[EXERCISE REQUIREMENTS]:
In full and without alteration, write out the data below.

━━━ GIVEN DATA

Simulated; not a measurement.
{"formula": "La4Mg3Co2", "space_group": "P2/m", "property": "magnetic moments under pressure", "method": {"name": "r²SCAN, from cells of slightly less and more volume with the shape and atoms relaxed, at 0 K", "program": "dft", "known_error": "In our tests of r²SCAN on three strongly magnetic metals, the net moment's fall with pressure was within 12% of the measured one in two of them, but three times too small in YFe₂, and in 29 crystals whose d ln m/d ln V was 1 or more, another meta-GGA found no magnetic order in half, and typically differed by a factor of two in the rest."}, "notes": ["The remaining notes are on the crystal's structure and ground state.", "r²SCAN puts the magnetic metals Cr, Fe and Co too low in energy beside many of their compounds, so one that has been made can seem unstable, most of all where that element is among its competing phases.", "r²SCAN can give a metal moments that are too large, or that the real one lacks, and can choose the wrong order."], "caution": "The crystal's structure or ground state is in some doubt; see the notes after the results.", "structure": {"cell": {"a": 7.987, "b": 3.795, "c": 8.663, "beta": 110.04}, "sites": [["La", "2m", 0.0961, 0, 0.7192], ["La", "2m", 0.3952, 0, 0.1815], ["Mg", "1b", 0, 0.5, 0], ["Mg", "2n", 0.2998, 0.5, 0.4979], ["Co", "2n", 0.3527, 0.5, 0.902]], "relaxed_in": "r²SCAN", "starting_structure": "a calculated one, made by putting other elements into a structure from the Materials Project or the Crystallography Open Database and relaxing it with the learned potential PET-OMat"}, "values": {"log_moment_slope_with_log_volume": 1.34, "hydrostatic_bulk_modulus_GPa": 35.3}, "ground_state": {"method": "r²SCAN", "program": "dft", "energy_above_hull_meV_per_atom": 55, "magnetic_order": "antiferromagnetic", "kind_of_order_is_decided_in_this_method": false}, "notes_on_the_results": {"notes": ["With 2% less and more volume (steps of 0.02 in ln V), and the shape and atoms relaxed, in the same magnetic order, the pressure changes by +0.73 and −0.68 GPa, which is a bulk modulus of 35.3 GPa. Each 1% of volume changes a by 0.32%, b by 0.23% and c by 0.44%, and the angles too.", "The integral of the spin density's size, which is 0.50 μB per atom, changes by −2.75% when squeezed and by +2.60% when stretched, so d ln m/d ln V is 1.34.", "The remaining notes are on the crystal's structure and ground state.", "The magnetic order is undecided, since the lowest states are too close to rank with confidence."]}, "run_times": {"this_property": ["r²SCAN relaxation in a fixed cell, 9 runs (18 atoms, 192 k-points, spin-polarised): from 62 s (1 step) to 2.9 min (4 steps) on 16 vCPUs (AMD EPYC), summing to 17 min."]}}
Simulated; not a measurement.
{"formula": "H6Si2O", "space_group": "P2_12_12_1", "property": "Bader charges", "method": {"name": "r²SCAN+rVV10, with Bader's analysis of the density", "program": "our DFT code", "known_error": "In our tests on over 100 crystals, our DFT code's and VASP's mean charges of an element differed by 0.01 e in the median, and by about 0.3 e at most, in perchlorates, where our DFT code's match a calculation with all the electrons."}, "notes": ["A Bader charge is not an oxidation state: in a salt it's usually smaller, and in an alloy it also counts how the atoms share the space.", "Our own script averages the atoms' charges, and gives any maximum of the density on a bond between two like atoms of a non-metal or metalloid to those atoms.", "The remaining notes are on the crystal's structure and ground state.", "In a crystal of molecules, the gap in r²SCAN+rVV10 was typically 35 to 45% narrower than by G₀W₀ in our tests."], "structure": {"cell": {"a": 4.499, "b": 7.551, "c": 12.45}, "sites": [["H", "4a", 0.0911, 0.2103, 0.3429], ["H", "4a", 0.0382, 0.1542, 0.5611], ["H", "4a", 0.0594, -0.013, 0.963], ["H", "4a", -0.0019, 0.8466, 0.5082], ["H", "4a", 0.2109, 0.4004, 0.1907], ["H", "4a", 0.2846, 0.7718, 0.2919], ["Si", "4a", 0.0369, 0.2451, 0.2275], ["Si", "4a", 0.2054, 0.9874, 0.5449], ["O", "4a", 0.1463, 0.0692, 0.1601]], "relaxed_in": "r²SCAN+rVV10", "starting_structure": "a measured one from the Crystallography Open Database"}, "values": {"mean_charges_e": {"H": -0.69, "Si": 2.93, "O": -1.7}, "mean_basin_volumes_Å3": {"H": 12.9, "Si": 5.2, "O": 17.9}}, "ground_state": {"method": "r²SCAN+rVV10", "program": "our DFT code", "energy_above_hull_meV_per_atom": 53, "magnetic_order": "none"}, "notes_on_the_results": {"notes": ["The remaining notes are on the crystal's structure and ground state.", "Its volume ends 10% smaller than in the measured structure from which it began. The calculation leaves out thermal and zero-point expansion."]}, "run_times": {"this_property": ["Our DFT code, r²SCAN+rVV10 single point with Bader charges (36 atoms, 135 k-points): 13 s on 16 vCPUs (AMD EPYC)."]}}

━━━━━━

[ANSWER SECTION]:
Simulated; not a measurement.
{"formula": "La4Mg3Co2", "space_group": "P2/m", "property": "magnetic moments under pressure", "method": {"name": "r²SCAN, from cells of slightly less and more volume with the shape and atoms relaxed, at 0 K", "program": "dft", "known_error": "In our tests of r²SCAN on three strongly magnetic metals, the net moment's fall with pressure was within 12% of the measured one in two of them, but three times too small in YFe₂, and in 29 crystals whose d ln m/d ln V was 1 or more, another meta-GGA found no magnetic order in half, and typically differed by a factor of two in the rest."}, "notes": ["The remaining notes are on the crystal's structure and ground state.", "r²SCAN puts the magnetic metals Cr, Fe and Co too low in energy beside many of their compounds, so one that has been made can seem unstable, most of all where that element is among its competing phases.", "r²SCAN can give a metal moments that are too large, or that the real one lacks, and can choose the wrong order."], "caution": "The crystal's structure or ground state is in some doubt; see the notes after the results.", "structure": {"cell": {"a": 7.987, "b": 3.795, "c": 8.663, "beta": 110.04}, "sites": [["La", "2m", 0.0961, 0, 0.7192], ["La", "2m", 0.3952, 0, 0.1815], ["Mg", "1b", 0, 0.5, 0], ["Mg", "2n", 0.2998, 0.5, 0.4979], ["Co", "2n", 0.3527, 0.5, 0.902]], "relaxed_in": "r²SCAN", "starting_structure": "a calculated one, made by putting other elements into a structure from the Materials Project or the Crystallography Open Database and relaxing it with the learned potential PET-OMat"}, "values": {"log_moment_slope_with_log_volume": 1.34, "hydrostatic_bulk_modulus_GPa": 35.3}, "ground_state": {"method": "r²SCAN", "program": "dft", "energy_above_hull_meV_per_atom": 55, "magnetic_order": "antiferromagnetic", "kind_of_order_is_decided_in_this_method": false}, "notes_on_the_results": {"notes": ["With 2% less and more volume (steps of 0.02 in ln V), and the shape and atoms relaxed, in the same magnetic order, the pressure changes by +0.73 and −0.68 GPa, which is a bulk modulus of 35.3 GPa. Each 1% of volume changes a by 0.32%, b by 0.23% and c by 0.44%, and the angles too.", "The integral of the spin density's size, which is 0.50 μB per atom, changes by −2.75% when squeezed and by +2.60% when stretched, so d ln m/d ln V is 1.34.", "The remaining notes are on the crystal's structure and ground state.", "The magnetic order is undecided, since the lowest states are too close to rank with confidence."]}, "run_times": {"this_property": ["r²SCAN relaxation in a fixed cell, 9 runs (18 atoms, 192 k-points, spin-polarised): from 62 s (1 step) to 2.9 min (4 steps) on 16 vCPUs (AMD EPYC), summing to 17 min."]}}
Simulated; not a measurement.
{"formula": "H6Si2O", "space_group": "P2_12_12_1", "property": "Bader charges", "method": {"name": "r²SCAN+rVV10, with Bader's analysis of the density", "program": "our DFT code", "known_error": "In our tests on over 100 crystals, our DFT code's and VASP's mean charges of an element differed by 0.01 e in the median, and by about 0.3 e at most, in perchlorates, where our DFT code's match a calculation with all the electrons."}, "notes": ["A Bader charge is not an oxidation state: in a salt it's usually smaller, and in an alloy it also counts how the atoms share the space.", "Our own script averages the atoms' charges, and gives any maximum of the density on a bond between two like atoms of a non-metal or metalloid to those atoms.", "The remaining notes are on the crystal's structure and ground state.", "In a crystal of molecules, the gap in r²SCAN+rVV10 was typically 35 to 45% narrower than by G₀W₀ in our tests."], "structure": {"cell": {"a": 4.499, "b": 7.551, "c": 12.45}, "sites": [["H", "4a", 0.0911, 0.2103, 0.3429], ["H", "4a", 0.0382, 0.1542, 0.5611], ["H", "4a", 0.0594, -0.013, 0.963], ["H", "4a", -0.0019, 0.8466, 0.5082], ["H", "4a", 0.2109, 0.4004, 0.1907], ["H", "4a", 0.2846, 0.7718, 0.2919], ["Si", "4a", 0.0369, 0.2451, 0.2275], ["Si", "4a", 0.2054, 0.9874, 0.5449], ["O", "4a", 0.1463, 0.0692, 0.1601]], "relaxed_in": "r²SCAN+rVV10", "starting_structure": "a measured one from the Crystallography Open Database"}, "values": {"mean_charges_e": {"H": -0.69, "Si": 2.93, "O": -1.7}, "mean_basin_volumes_Å3": {"H": 12.9, "Si": 5.2, "O": 17.9}}, "ground_state": {"method": "r²SCAN+rVV10", "program": "our DFT code", "energy_above_hull_meV_per_atom": 53, "magnetic_order": "none"}, "notes_on_the_results": {"notes": ["The remaining notes are on the crystal's structure and ground state.", "Its volume ends 10% smaller than in the measured structure from which it began. The calculation leaves out thermal and zero-point expansion."]}, "run_times": {"this_property": ["Our DFT code, r²SCAN+rVV10 single point with Bader charges (36 atoms, 135 k-points): 13 s on 16 vCPUs (AMD EPYC)."]}}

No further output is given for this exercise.